One of the features of Nehalem's cores that caught many people's attention is Simultaneous Multi-Threading (SMT), or HyperThreading as Intel calls it. The justification for enabling each core to execute multiple threads simultaneously is pretty sound. Not only do you get much better multi-threaded performance, but that improvement is achieved within a much tighter thermal envelope and requires a lot less silicon than adding another core.
Additionally, HyperThreading can also mean less CPU downtime and wasted clock cycles as work can be carried out on one thread while the core waits for data required for the other. As Nehalem's cores are inherently faster than those of the Netburst era, due to the shorter execution pipeline and improved ability to access data when needed, HyperThreading should likewise bring more of an advantage this time around. Even on Pentium 4, though, Hyperthreading brought performance benefits in threaded applications, so we're expecting great things from Nehalem in this regard.
Importantly this multi-threaded performance also has benefits when Nehalem is dealing with non-multi-threaded tasks. Each core's resources are shared out as the workload requires, so if two threads are executing, then each gets half the available resources, but if only one thread is being pushed through the core, it gets all the attention. It's the proverbial win-win situation.
As a by product of moving the memory controller onto the CPU die, Intel has also changed the cache structure. As per Phenom, Nehalem uses a three-level hierarchy, although unlike AMD, Intel's cache is inclusive - meaning that each cache level also contains a copy of those below it.

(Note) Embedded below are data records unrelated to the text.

Q: What does QSGW with the vertex give for cubic AlP (single point on the r2SCAN geometry)?
A: The calculated bandgap energy is 2.7 eV.
As measured, it has a band gap of 2.42 eV (zincblende, 300 K, indirect).

Q: What does LAK give for B11 TiAg (P4/nmm, tetragonal)?
A: The lattice parameter a is 2.948 Å and the unit-cell parameter c is 8.464 Å.
As measured, it has a = 2.903 Å.

Q: What does r2SCANh give for cubic CsSnCl3 (Pm-3m)?
A: The calculated smallest direct band-gap energy Eg,dir is 1.35 eV.
When it is measured, the optical gap is 2.83 eV (at room temperature, by diffuse reflectance, on a powder).

Q: What does r2SCAN-L give for seligmannite (PbCuAsS3)?
A: The lattice parameter a is 7.632 Å, the lattice constant b is 8.150 Å and the unit-cell parameter c is 8.960 Å.
In experiments on PbCuAsS3 (Pmn21), a = 7.636, b = 8.081, c = 8.747 Å (diffraction, on the paper's own axes).

Q: What does LAK give for wurtzite AlN (P63mc)?
A: The volume is 10 Å³/atom.
Experiment gives AlN (P63mc) a volume of 10.43 Å³/atom (diffraction).

Task: estimate the PBEsol result for Cs2KMnF6 (Fm-3m).
Answer: calculated smallest direct band-gap energy Eg,dir 0.37 eV

Task: estimate the optB88-vdW result for ZrSi2 (Cmcm).
Answer: lattice parameter a 3.712 Å, lattice constant b 14.955 Å and unit-cell parameter c 3.681 Å
In the lab, it shows a = 3.697, b = 14.74, c = 3.666 Å (powder, Debye-Scherrer X-ray diffraction, on the paper's own axes).

Task: estimate the r2SCAN-L result for Tl4CdI6 (P4/mnc).
Answer: lattice parameter a 9.333 Å and unit-cell parameter c 9.848 Å
In the lab, it shows a = 9.222, c = 9.603 Å (Tl4HgBr6 type).

Q: What does HSE06+D3 give for trippkeite (CuAs2O4)?
A: The spin moment per Cu atom is 0.76 Bohr magnetons.

Q: What does r²SCAN give for scheelite SrWO4 (remark: of the electrons alone, at long wavelengths)?
A: The Δn is 0.00885.

Task: estimate the PBE result for half-Heusler ZrNiSn (F-43m).
Answer: volume 19 Å³/atom
Measurements on it find a volume of 18.91 Å³/atom (diffraction).

Q: What does PBE+D3 give for BaGa4Se7 (Pc)?
A: The ΔHf is -0.9 eV/atom.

On a quad-core Nehalem die, there is 8MB of shared L3 cache, 256KB of L2 cache per core and 64KB of L1 cache, divided into a 32KB Instruction cache and a 32KB Data cache. L1 cache is slightly higher latency on Nehalem than Penryn, but L2 cache is lower latency by a greater proportion so the overall upshot should be faster overall cache access on Nehalem.

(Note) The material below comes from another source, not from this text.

Calculated properties

According to PET-MAD-S 1.6+D3(BJ) (machine-learned potential), Al₅As₂P₃ (space group No. 160) (-1.5% biaxial strain in the (0001) plane) has a volume per atom of 20.7 Å³/atom.
According to r²SCAN, MgZnSeS (space group P1) (+1.2% biaxial strain in the (001) plane) has a strain energy of 1.919 meV atom⁻¹ and an average of the two in-plane principal stresses (tension taken as positive) of 1.151 GPa.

Nehalem is able to get away with using a smaller cache (relatively) than Conroe and Penryn primarily because it no longer needs a lot of cache to 'hide' memory latency as a result of sending data over the FSB. It has a shiny new integrated memory controller and QPI for that.
Intel has added a second-level Translation Look-aside Buffer (TLB) to Nehalem, which works in much the same way as the second-level branch predictor. If the first TLB doesn't have a requested address mapping, then the CPU can look in the second-level TLB which, while slower, will still be faster than searching the cache for a memory address. Here, as with the core hierarchy and addition of SMT, the upshot is that the CPU is always kept fed with data when it needs it and avoids wasting clock cycles.